In the Criminal Code, harassment is defined to include conduct in which a defendant, "with purpose to harass another[,] . . . [m]akes, or causes to be made, a communication or communications anonymously or at extremely inconvenient hours, or in offensively coarse language, or any other manner likely to cause annoyance or alarm." N.J.S.A. 2C:33-4(a) (emphasis added); see also J.D. v. M.D.F., 207 N.J. 458, 477 (2011). Annoyance is understood to mean "to disturb, irritate, or bother." Ibid. Alternatively, harassment is defined as conduct in which a defendant "[e]ngages in any other course of alarming conduct or of repeatedly committed acts with purpose to alarm or seriously annoy such other person." N.J.S.A. 2C:33-4(c) (emphasis added).

A defendant commits harassment when "act[ing] with the purpose of harassing the victim." D.M.R. v. M.K.G., 467 N.J. Super. 308, 323 (App. Div. 2021) (emphasis added). "'A finding of purpose to harass may be inferred from the evidence presented' and from common sense and experience." Ibid. (quoting H.E.S. v. J.C.S., 175 N.J. 309, 327 (2003)). "Although a purpose to harass can be inferred from a history between the parties, that finding must be supported *11 by some evidence that the actor's conscious object was to alarm or annoy; mere awareness that someone might be alarmed or annoyed is insufficient." J.D., 207 N.J. at 487. A judge must consider "the totality of the circumstances to determine whether the harassment statute has been violated." H.E.S., 175 N.J. at 326 (quoting Cesare, 154 N.J. at 404). A single harassing communication may suffice under the Act. State v. Hoffman, 149 N.J. 564, 580 (1997) (emphasis added); see also C.C. v. J.A.H., 463 N.J. Super. 419, 434-35 (App. Div. 2020).
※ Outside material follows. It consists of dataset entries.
Task: estimate the ML-r2SCAN result for CaLaPt$_8$B$_2$ (P6/mmm).
Answer: volume-normalised absorption cross-section of a small spherical particle in water over 400–700 nm 15.3 μm²/μm³

Q: What does ML-r2SCAN give for GeHfRhPd (C2/m)?
A: The volume-normalised absorption cross-section of a small spherical particle in water over 400–700 nm is 11.6 μm²/μm³.

Task: estimate the ML-r2SCAN result for Sc5Au2Si2 (Cmce).
Answer: volume-normalised absorption cross-section of a small spherical particle in water over 400–700 nm 19.8 μm²/μm³

Task: estimate the ML-r2SCAN result for BaSr$_3$Ag$_2$Bi$_8$Ir$_6$ (P$\bar{6}$m2).
Answer: volume-normalised absorption cross-section of a small spherical particle in water over 400–700 nm 17.2 μm²/μm³

Q: What does ML-r2SCAN give for Ca$_5$Ge$_2$Pt (Pbam)?
A: The volume-normalised absorption cross-section of a small spherical particle in water over 400–700 nm is 18.9 μm²/μm³.

Q: What does ML-r2SCAN give for MgRhTl (Pmma)?
A: The volume-normalised absorption cross-section of a small spherical particle in water over 400–700 nm is 20.6 μm²/μm³.

Q: What does ML-r2SCAN give for CaY$_3$Ir$_6$Ru$_2$ (Amm2)?
A: The volume-normalised absorption cross-section of a small spherical particle in water over 400–700 nm is 12.3 μm²/μm³.

Task: estimate the ML-r2SCAN result for TmTi31C32 (C2/m).
Answer: volume-normalised absorption cross-section of a small spherical particle in water over 400–700 nm 12.7 μm²/μm³

Q: What does ML-r2SCAN give for ScTiMg$_4$Al$_2$ (P4/mmm)?
A: The volume-normalised absorption cross-section of a small spherical particle in water over 400–700 nm is 15.5 μm²/μm³.

Task: estimate the ML-r2SCAN result for MgTi4Pd3 (P1).
Answer: volume-normalised absorption cross-section of a small spherical particle in water over 400–700 nm 16.2 μm²/μm³

Task: estimate the ML-r2SCAN result for Sc$_2$Zn$_2$In (P4/mbm).
Answer: volume-normalised absorption cross-section of a small spherical particle in water over 400–700 nm 18.7 μm²/μm³

Q: What does ML-r2SCAN give for Ti3InCO (P-3m1)?
A: The volume-normalised absorption cross-section of a small spherical particle in water over 400–700 nm is 17.1 μm²/μm³.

Crystal; Theory; Remark; n-type SBH [eV]
α-Ga₂O₃(0001)–Ni₂In interface; ML-r²SCAN with HSE06 band edges; this method failed a lab check; 1.3
O-terminated diamond(100)–AuGa₂ interface; ML-r²SCAN with HSE06 band edges; this method failed a lab check; 3.5
β-Ga₂O₃(2̄01)–Ti₂Pd₃ interface; ML-r²SCAN with HSE06 band edges; this method failed a lab check; -0.1
β-Ga₂O₃(001)–TiRh₃ interface; ML-r²SCAN with HSE06 band edges; this method failed a lab check; 0.3
YIn3 on Si(110); ML-r²SCAN with HSE06 band edges; this method failed a lab check; 0.5
TiPt8 on AlAs(001); ML-r²SCAN with HSE06 band edges; this method failed a lab check; 0.9
CdS(0001)–V₃Si interface; ML-r²SCAN with HSE06 band edges; this method failed a lab check; -0.2
6H-SiC(0001)–PdCu₃ interface; ML-r²SCAN with HSE06 band edges; this method failed a lab check; 1.4
Ge(110)–OsB₂ interface; ML-r²SCAN with HSE06 band edges; this method failed a lab check; 0.5
AlGaN₂(0001)–PdSi interface; ML-r²SCAN with HSE06 band edges; this method failed a lab check; 1.7
InAlP₂(001)–MoRh₃ interface; ML-r²SCAN with HSE06 band edges; this method failed a lab check; 1.1
Si(100)–Pd₃Pb interface; ML-r²SCAN with HSE06 band edges; this method failed a lab check; 0.6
# ML estimates for materials that may not exist (not first-principles results)

We ran ML-r2SCAN with HSE06 band edges on a Ti-on-Sr antisite defect in SrTiF6 in I4/m (remark: further charges may be stable) and found that its (0/-) level relative to the valence band maximum is 6.65 eV.
When Sb on Ge's site in GeSe2 in Fdd2 is calculated with ML-r2SCAN+rVV10 with HSE06 band edges (remark: further charges may be stable), the (0/-) level relative to the valence band maximum is 1.46 eV.
We ran ML-r2SCAN with HSE06 band edges on Sc-site Mn in Sc2S3 in Fddd (remark: further charges may be stable) and found that its (0/-) level relative to the valence band maximum is 1.18 eV.
When Tb on Al's site in Al4GeSiTe2 in P3m1 is calculated with ML-r2SCAN with HSE06 band edges (remark: further charges may be stable; 4f levels left out), the (0/-) level relative to the valence band maximum is 1.24 eV.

Q: What does ML-DFT-r2SCAN give for Gd2AuGe2 [C2/m]?
A: The bulk modulus is 89 GPa.

Q: What does ML-DFT-r2SCAN give for Au/Ge site exchange in Ca4Au5Ge2 [P2/m] (charge: 0)?
A: The energy to exchange two nearby atoms is 0.15 eV.

Q: What does ML-r2SCAN+rVV10 give for ThNbC2 [Pnma]?
A: The shear modulus is 115 GPa.

Task: estimate the ML-HSE06+SOC result for an In0.3125Al0.6875As0.625P0.375/GaP heterostructure on Si0.75Ge0.25(001) (remark: this method failed a lab check).
Answer: hole barrier from the first layer into the second 0.09 eV

Q: What does ML-DFT-r2SCAN give for LiNi3Ag2B3O9 [P-1] (at 300 K)?
A: The isotopically pure lattice thermal conductivity is 2.72 W/(m K).

Task: estimate the ML-DFT-r2SCAN result for a-Zr0.65P0.35O1.424N0.5 (remark: a learned potential made the glass).
Answer: static dielectric constant 17.5

Task: estimate the ML-DFT-r2SCAN result for AcCuSbH [P3m1].
Answer: hole mass 0.272 m_e

Q: What does ML-DFT-r2SCAN give for Cu2Sc5In2 [P1]?
A: The predicted band gap is 0.00 eV.

Task: estimate the ML-DFT-PBEsol result for Cu2BeGeS4 [P1].
Answer: bulk modulus 89 GPa

Q: What does ML-DFT-r2SCAN give for Mg2CdAg3As3O12 [Pnma]?
A: The static dielectric constant is 10.5.

Task: estimate the ML-DFT-r2SCAN result for YBS3 [P21/c] (remark: without LO-TO splitting).
Answer: highest zone-center phonon frequency 839 cm-1

Q: What does ML-r2SCAN+rVV10 with HSE06 band edges give for cubic CaO(100) covered by scheelite-type CaWO4(001), lattice match 2?
A: The valence offset (film less substrate) is -2.28 eV.

Q: What does ML-DFT-r2SCAN give for I in Ru at 850 K?
A: The free energy of segregation to grain boundaries is -1.41 eV.

Task: estimate the ML-DFT-r2SCAN result for YZn6Ga2 [P4/mmm].
Answer: plasma frequency 5.96 eV

Task: estimate the ML model of a dielectric-dependent hybrid+SOC result for a SrTiO3/AgSbO3 heterostructure on Sr0.5Pb0.5SnO3(001) (remark: this method failed a lab check).
Answer: hole barrier from the first layer into the second -0.28 eV

Task: estimate the ML-r2SCAN with HSE06's shift result for a-(GeO2)0.48(ZnO)0.3(SnO2)0.18(WO3)0.04 (remark: a learned potential made the glass; this method failed a lab check).
Answer: predicted Tauc gap 3.39 eV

Estimates, from a fitted model

# ML-estimated bulk modulus [GPa]; ML-estimated modulus of rigidity [GPa]
Zn₂In₂O₇ (zinc indium oxide) | 170, 59
NbSe (niobium selenide) | 140, 78
Cs₂Ag₂Al₁₀O₁₇ (cesium silver aluminum oxide) | 110, 48.4
Mn2OSO3 | 73, 30.4
Bi₁.₃Sb₀.₇Te₃ | 37, 19.2
SnSi3Te4 [R3m] | 31, 15.7
Co₀.₉Mn₀.₁O (cobalt manganese oxide) | 180, 66
NaPb₃AuBr₁₀ (sodium lead gold bromide) | 20, 6.5
PrB₂ (praseodymium boride) | 140, 107
YbP12Os4 | 180, 99
Bi₆O (bismuth oxide) | 45, 15.4
Ba₅P₈ (barium phosphide) [C2/m] | 41, 21.3
GeSb2S4 | 27, 16.9
Cr0.005NaO4Sc0.995Si | 110, 60
BaGa₉Pt₂ intermetallic | 80, 36.0
AgSe₂ (silver selenide) | 56, 15.7
Mn₁.₈Mg₀.₂Sb (manganese magnesium antimonide) | 59, 33.7
MnNiSe2 | 61, 27.4
Sm₄W₃ intermetallic | 71, 26.0
DyBr₃O₉ | 36, 18.9
CaFe₃Ta₃O₁₃ (calcium iron tantalum oxide) | 180, 80
YSi3Ir | 140, 64
CaOs₄Sb₁₂ [Im3̄] | 110, 54
TmP (thulium phosphide) | 100, 66
Fe₃InK₆SbF₁₈ | 46, 19.7
P₂S₃ | 14, 11.0
Tl2MoCl6 | 20, 9.4
KBaF₃ (potassium barium fluoride) | 40, 19.4
Al₀.₄₆Pt₃.₅₄ intermetallic | 270, 75
CsRbV₂O₆ (cesium rubidium vanadium oxide) | 26, 12.9
Cs₃BH₆ | 12, 6.3
Ni2GaC | 170, 61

Values estimated by a neural network for known or invented materials (not calculations):

ZrRuO4 (P-1, triclinic)
functional: ML-r²SCAN
remark: without LO-TO splitting
maximum zone-center phonon frequency (no LO-TO splitting): 744 1/cm

Sr4P2O (P-6, hexagonal)
functional: ML-HSE06
estimated band gap: 2.01 eV

CaGe2Pd9 (R-3m, rhombohedral), (01-12) facet
functional: an ML model of the study of adsorption in HSE06+D4 (starting from r²SCAN's structures)
adsorption energy E_ads of HCOO calculated using HSE06 with the D4 dispersion correction: -2.28 eV

Pd3B/O-terminated diamond (100) Schottky contact
functional: ML-r²SCAN
energy per unit interface area: -0.81 J/m2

Estimates, from a fitted model

ML-estimated thermal conductivity [W/(m K)]:
SrLiP, 3.54
TiP3, 11.2
Ag3BiSe4 (space group I-42m), 0.349
ZnCl, 2.77
triclinic C₁.₅Ru₀.₅H₃ (space group P1̄, #2), 3.15
Dy₃InS₆, 1.33
Li₀.₉₈Rb₀.₀₂F, 8.6
Sc0.64Zr0.36F3.3, 5.1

{"formula": "NbS/AlGaN2(0001) Schottky contact", "xc": "ML-r2SCAN with HSE06 band edges", "remark": "this method failed a lab check", "Ec − EF at the interface [eV]": 0.73}
{"formula": "CaZr4(NbO4)6", "sg": "R-3", "case": "neutral Nb vacancy, Nb-rich", "xc": "ML-r2SCAN", "defect formation energy [eV]": 14.30}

Within ML-r2SCAN+rVV10, a LaCuO3(01-12)/Li3As(0001) junction (remark: this method failed a lab check) is found to have a work of interfacial separation of 3.35 J/m^2.
amorphous Zr71Y29 oxide was studied in ML-r2SCAN+rVV10 (remark: a learned potential made the glass), where its formation energy per atom equals -3.73 eV/atom.
Pr2YCu6Re3Os3(0 1 0) [Immm, No. 71] was studied in ML-r2SCAN, where its surface energy per unit area equals 1.76 J/m^2.
Within ML-r2SCAN+rVV10 with HSE06 band edges, a Pb(111) coating on rutile-structured SiO2(100) is found to have an n-type Schottky barrier of 1.69 eV.
An isolated S impurity in aluminium was studied in ML-r2SCAN, where its solution energy referenced to the solute's elemental chemical potential equals 0.82 eV.
Within ML-r2SCAN, melt-quenched amorphous La0.82Al0.18Ox (remark: a learned potential made the glass) is found to have an ε(0) of 23.9.
Within ML-r2SCAN, an isolated Cu impurity in elemental manganese [Im-3m, No. 229] is found to have a solution energy referenced to the solute's elemental chemical potential of 0.10 eV.
In0.4375Al0.5625As0.75Sb0.25/GaAs0.625Sb0.375 on InP(110) was studied in ML-HSE06+SOC (remark: this method failed a lab check), where its valence band lineup (In0.4375Al0.5625As0.75Sb0.25 measured from GaAs0.625Sb0.375) equals -0.31 eV.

Approximate values from a learned model for known or invented materials (not first-principles results)

| Compound | Method | Remark | Result |
|---|---|---|---|
| ML WS2/B0.7Al0.3O1.09N0.27 interface | ML-r²SCAN with hybrid band edges | a learned potential made the glass; this method failed a lab check | barrier height for electrons going from WS2 to B0.7Al0.3O1.09N0.27 2.52 eV |
| Ge/Be0.9Hf0.1O1.1 interface | ML-r²SCAN with hybrid band edges | a learned potential made the glass; this method failed a lab check | barrier height for electrons going from Ge to Be0.9Hf0.1O1.1 3.78 eV |
| amorphous Mg0.6Ti0.4O1.4 on 4H-SiC | ML-r²SCAN with hybrid band edges | a learned potential made the glass; this method failed a lab check | barrier height for electrons going from 4H-SiC to Mg0.6Ti0.4O1.4 -0.03 eV |
| ML MoTe2/Mg0.8Nb0.2S1.11N0.12 interface | ML-r²SCAN with hybrid band edges | a learned potential made the glass; this method failed a lab check | barrier height for electrons going from MoTe2 to Mg0.8Nb0.2S1.11N0.12 1.27 eV |
| Si/Si0.8Ga0.2O1.16N0.5 interface | ML-r²SCAN with hybrid band edges | a learned potential made the glass; this method failed a lab check | barrier height for electrons going from Si to Si0.8Ga0.2O1.16N0.5 1.83 eV |
| 4H-SiC/InN0.14O1.29 interface | ML-r²SCAN with hybrid band edges | a learned potential made the glass; this method failed a lab check | barrier height for electrons going from 4H-SiC to In1O1.29N0.14 -1.85 eV |
| GaN/Pr0.9Hf0.1O1.55 interface | ML-r²SCAN with hybrid band edges | a learned potential made the glass; this method failed a lab check; 4f levels left out | barrier height for electrons going from GaN to Pr0.9Hf0.1O1.55 1.51 eV |
| GaN/Hf0.6Al0.4O1.54N0.17 interface | ML-r²SCAN with hybrid band edges | a learned potential made the glass; this method failed a lab check | barrier height for electrons going from GaN to Hf0.6Al0.4O1.54N0.17 1.89 eV |
| 4H-SiC/Si0.4Sn0.6O2 interface | ML-r²SCAN with hybrid band edges | a learned potential made the glass; this method failed a lab check | barrier height for electrons going from 4H-SiC to Sn0.6Si0.4O2 -0.93 eV |
| ML WS2/AlN0.27O1.09 interface | ML-r²SCAN with hybrid band edges | a learned potential made the glass; this method failed a lab check | barrier height for electrons going from WS2 to Al1O1.09N0.27 1.63 eV |
| amorphous AlNbO4 on 4H-SiC | ML-r²SCAN with hybrid band edges | a learned potential made the glass; this method failed a lab check | barrier height for electrons going from 4H-SiC to AlNbO4 0.04 eV |
| 3C-SiC/Ba0.7Ga0.3O1.15 interface | ML-r²SCAN with hybrid band edges | a learned potential made the glass; this method failed a lab check | barrier height for electrons going from 3C-SiC to Ba0.7Ga0.3O1.15 1.92 eV |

The trial court had more than ample grounds to find defendant committed multiple acts of harassment of plaintiff after their dating relationship ended. We adopt Judge Bernardin's well-supported findings on this first prong. The persisting unwanted communications by defendant, after being firmly told by plaintiff to cease them, were manifestly intended to "cause annoyance or alarm." N.J.S.A. 2C:33-4(a). Although defendant professed benign intentions, his actual words and conduct easily support an inference that he intentionally wanted to cause plaintiff to be upset and alarmed. We have nothing to add to the judge's astute observations.

As for the second prong of Silver, the judge also had more than sufficient evidence to support a finding of a future need for restraints. The judge found *12 plaintiff credibly testified why she was fearful of defendant and needed the law's protection. Again, we incorporate by reference the judge's analysis.

In sum, there is no basis to set aside the judge's well-reasoned and evidentially supported determinations.

Affirmed.

[1] We use initials in this domestic violence appeal to protect the complainant's identity. R. 1:38-3(d)(9); N.J.S.A. 2A:25-33.

Case Details

Case Name: B.B. v. A.M.-l.
Court Name: New Jersey Superior Court Appellate Division
Date Published: Jun 6, 2025
Docket Number: A-3044-23
Court Abbreviation: N.J. Super. Ct. App. Div.